### Your objective
Return every entry below without altering a word.

### Dataset content
Q: What does r²SCAN+D3(BJ) give for Cu4Sb4Se3STe4 in Pm (-3% (001) biaxial strain)?
A: The lattice constant a is 6.927 angstrom, the b lattice parameter is 4.008 angstrom, the c-axis lattice parameter is 14.11 angstrom, the crystal density is 6.532 g/cc, the average distance from each atom to its closest neighbor is 2.648 angstrom and the shortest Te nearest-neighbour distance is 2.586 angstrom.

Q: What does GGA-PBEsol give for MnAu2Sn in Fm-3m (+0.75% uniaxial strain along [111])?
A: The lattice constant a is 6.599 angstrom, the crystal density is 13.12 g/cc, the average distance from each atom to its closest neighbor is 2.850 angstrom, the shortest Mn nearest-neighbour distance is 2.849 angstrom, the maximum first-shell bond length around manganese is 2.885 angstrom and the ⟨ε_⊥⟩ is -0.288 %.

Task: estimate the r²SCAN result for CuCr5Se8 in F-43m.
Answer: lattice constant a 10.49 angstrom, crystal density 5.503 g/cc, average distance from each atom to its closest neighbor 2.449 angstrom, shortest Cr nearest-neighbour distance 2.436 angstrom and maximum first-shell bond length around chromium 2.557 angstrom

Q: What does GGA-PBEsol give for Fe2Sb3 in R-3c (+0.75% (0001) biaxial strain)?
A: The lattice constant a is 6.408 angstrom, the c-axis lattice parameter is 15.91 angstrom, the crystal density is 8.400 g/cc, the average distance from each atom to its closest neighbor is 2.505 angstrom, the shortest Fe nearest-neighbour distance is 2.505 angstrom and the strain component in the direction normal to (0001) is -0.857 %.

Q: What does rVV10 give for C6H14N2Te10 in P-1?
A: The lattice constant a is 6.009 angstrom, the b lattice parameter is 9.333 angstrom, the c-axis lattice parameter is 11.32 angstrom, the crystal density is 4.029 g/cc, the average distance from each atom to its closest neighbor is 1.530 angstrom and the shortest H nearest-neighbour distance is 1.101 angstrom.

Task: estimate the r²SCAN+rVV10 result for ordered In0.5Al0.5S in I4/mcm.
Answer: lattice constant a 7.841 angstrom, c-axis lattice parameter 5.812 angstrom, crystal density 3.827 g/cc, average distance from each atom to its closest neighbor 2.416 angstrom and shortest distance between indium and a neighbouring atom 2.906 angstrom

Q: What does r²SCAN give for Ta3Ti2W3 in Immm (uniaxial strain ∥ [001]: +1.6%)?
A: The lattice constant a is 3.216 angstrom, the b lattice parameter is 4.517 angstrom, the c-axis lattice parameter is 18.67 angstrom, the crystal density is 14.58 g/cc, the average distance from each atom to its closest neighbor is 2.736 angstrom and the shortest W nearest-neighbour distance is 2.700 angstrom.

Task: estimate the r²SCAN result for TiNbSi4 in C2/m (-1.5% biaxial strain in the (001) plane).
Answer: lattice constant a 13.61 angstrom, b lattice parameter 3.476 angstrom, c-axis lattice parameter 7.241 angstrom, crystal density 4.907 g/cc, average distance from each atom to its closest neighbor 2.485 angstrom and shortest Ti nearest-neighbour distance 2.575 angstrom

Task: estimate the r²SCAN result for In6GaAs6Sb in R3m (+3.6% biaxial strain in the (0001) plane).
Answer: lattice constant a 4.478 angstrom, c-axis lattice parameter 72.88 angstrom, crystal density 5.233 g/cc, average distance from each atom to its closest neighbor 2.651 angstrom, shortest In nearest-neighbour distance 2.640 angstrom and maximum first-shell bond length around indium 2.789 angstrom

Task: estimate the r²SCAN result for D019 Fe3Ge in P63/mmc.
Answer: lattice constant a 5.175 angstrom, c-axis lattice parameter 4.230 angstrom, crystal density 8.130 g/cc and average distance from each atom to its closest neighbor 2.519 angstrom
In the lab, it shows a = 5.169, c = 4.222 Å (diffraction).

Q: What does r²SCAN give for V3Zn2 in I4/mmm (uniaxial strain ∥ [110]: +1.5%)?
A: The lattice constant a is 2.529 angstrom, the c-axis lattice parameter is 20.89 angstrom, the crystal density is 7.052 g/cc, the average distance from each atom to its closest neighbor is 2.529 angstrom, the shortest V nearest-neighbour distance is 2.529 angstrom and the maximum first-shell bond length around vanadium is 2.782 angstrom.

Q: What does PBE+U give for Cs2KVF7 in P4/mbm?
A: The lattice constant a is 8.510 angstrom and the c-axis lattice parameter is 6.261 angstrom.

### Finished exercise
Q: What does r²SCAN+D3(BJ) give for Cu4Sb4Se3STe4 in Pm (-3% (001) biaxial strain)?
A: The lattice constant a is 6.927 angstrom, the b lattice parameter is 4.008 angstrom, the c-axis lattice parameter is 14.11 angstrom, the crystal density is 6.532 g/cc, the average distance from each atom to its closest neighbor is 2.648 angstrom and the shortest Te nearest-neighbour distance is 2.586 angstrom.

Q: What does GGA-PBEsol give for MnAu2Sn in Fm-3m (+0.75% uniaxial strain along [111])?
A: The lattice constant a is 6.599 angstrom, the crystal density is 13.12 g/cc, the average distance from each atom to its closest neighbor is 2.850 angstrom, the shortest Mn nearest-neighbour distance is 2.849 angstrom, the maximum first-shell bond length around manganese is 2.885 angstrom and the ⟨ε_⊥⟩ is -0.288 %.

Task: estimate the r²SCAN result for CuCr5Se8 in F-43m.
Answer: lattice constant a 10.49 angstrom, crystal density 5.503 g/cc, average distance from each atom to its closest neighbor 2.449 angstrom, shortest Cr nearest-neighbour distance 2.436 angstrom and maximum first-shell bond length around chromium 2.557 angstrom

Q: What does GGA-PBEsol give for Fe2Sb3 in R-3c (+0.75% (0001) biaxial strain)?
A: The lattice constant a is 6.408 angstrom, the c-axis lattice parameter is 15.91 angstrom, the crystal density is 8.400 g/cc, the average distance from each atom to its closest neighbor is 2.505 angstrom, the shortest Fe nearest-neighbour distance is 2.505 angstrom and the strain component in the direction normal to (0001) is -0.857 %.

Q: What does rVV10 give for C6H14N2Te10 in P-1?
A: The lattice constant a is 6.009 angstrom, the b lattice parameter is 9.333 angstrom, the c-axis lattice parameter is 11.32 angstrom, the crystal density is 4.029 g/cc, the average distance from each atom to its closest neighbor is 1.530 angstrom and the shortest H nearest-neighbour distance is 1.101 angstrom.

Task: estimate the r²SCAN+rVV10 result for ordered In0.5Al0.5S in I4/mcm.
Answer: lattice constant a 7.841 angstrom, c-axis lattice parameter 5.812 angstrom, crystal density 3.827 g/cc, average distance from each atom to its closest neighbor 2.416 angstrom and shortest distance between indium and a neighbouring atom 2.906 angstrom

Q: What does r²SCAN give for Ta3Ti2W3 in Immm (uniaxial strain ∥ [001]: +1.6%)?
A: The lattice constant a is 3.216 angstrom, the b lattice parameter is 4.517 angstrom, the c-axis lattice parameter is 18.67 angstrom, the crystal density is 14.58 g/cc, the average distance from each atom to its closest neighbor is 2.736 angstrom and the shortest W nearest-neighbour distance is 2.700 angstrom.

Task: estimate the r²SCAN result for TiNbSi4 in C2/m (-1.5% biaxial strain in the (001) plane).
Answer: lattice constant a 13.61 angstrom, b lattice parameter 3.476 angstrom, c-axis lattice parameter 7.241 angstrom, crystal density 4.907 g/cc, average distance from each atom to its closest neighbor 2.485 angstrom and shortest Ti nearest-neighbour distance 2.575 angstrom

Task: estimate the r²SCAN result for In6GaAs6Sb in R3m (+3.6% biaxial strain in the (0001) plane).
Answer: lattice constant a 4.478 angstrom, c-axis lattice parameter 72.88 angstrom, crystal density 5.233 g/cc, average distance from each atom to its closest neighbor 2.651 angstrom, shortest In nearest-neighbour distance 2.640 angstrom and maximum first-shell bond length around indium 2.789 angstrom

Task: estimate the r²SCAN result for D019 Fe3Ge in P63/mmc.
Answer: lattice constant a 5.175 angstrom, c-axis lattice parameter 4.230 angstrom, crystal density 8.130 g/cc and average distance from each atom to its closest neighbor 2.519 angstrom
In the lab, it shows a = 5.169, c = 4.222 Å (diffraction).

Q: What does r²SCAN give for V3Zn2 in I4/mmm (uniaxial strain ∥ [110]: +1.5%)?
A: The lattice constant a is 2.529 angstrom, the c-axis lattice parameter is 20.89 angstrom, the crystal density is 7.052 g/cc, the average distance from each atom to its closest neighbor is 2.529 angstrom, the shortest V nearest-neighbour distance is 2.529 angstrom and the maximum first-shell bond length around vanadium is 2.782 angstrom.

Q: What does PBE+U give for Cs2KVF7 in P4/mbm?
A: The lattice constant a is 8.510 angstrom and the c-axis lattice parameter is 6.261 angstrom.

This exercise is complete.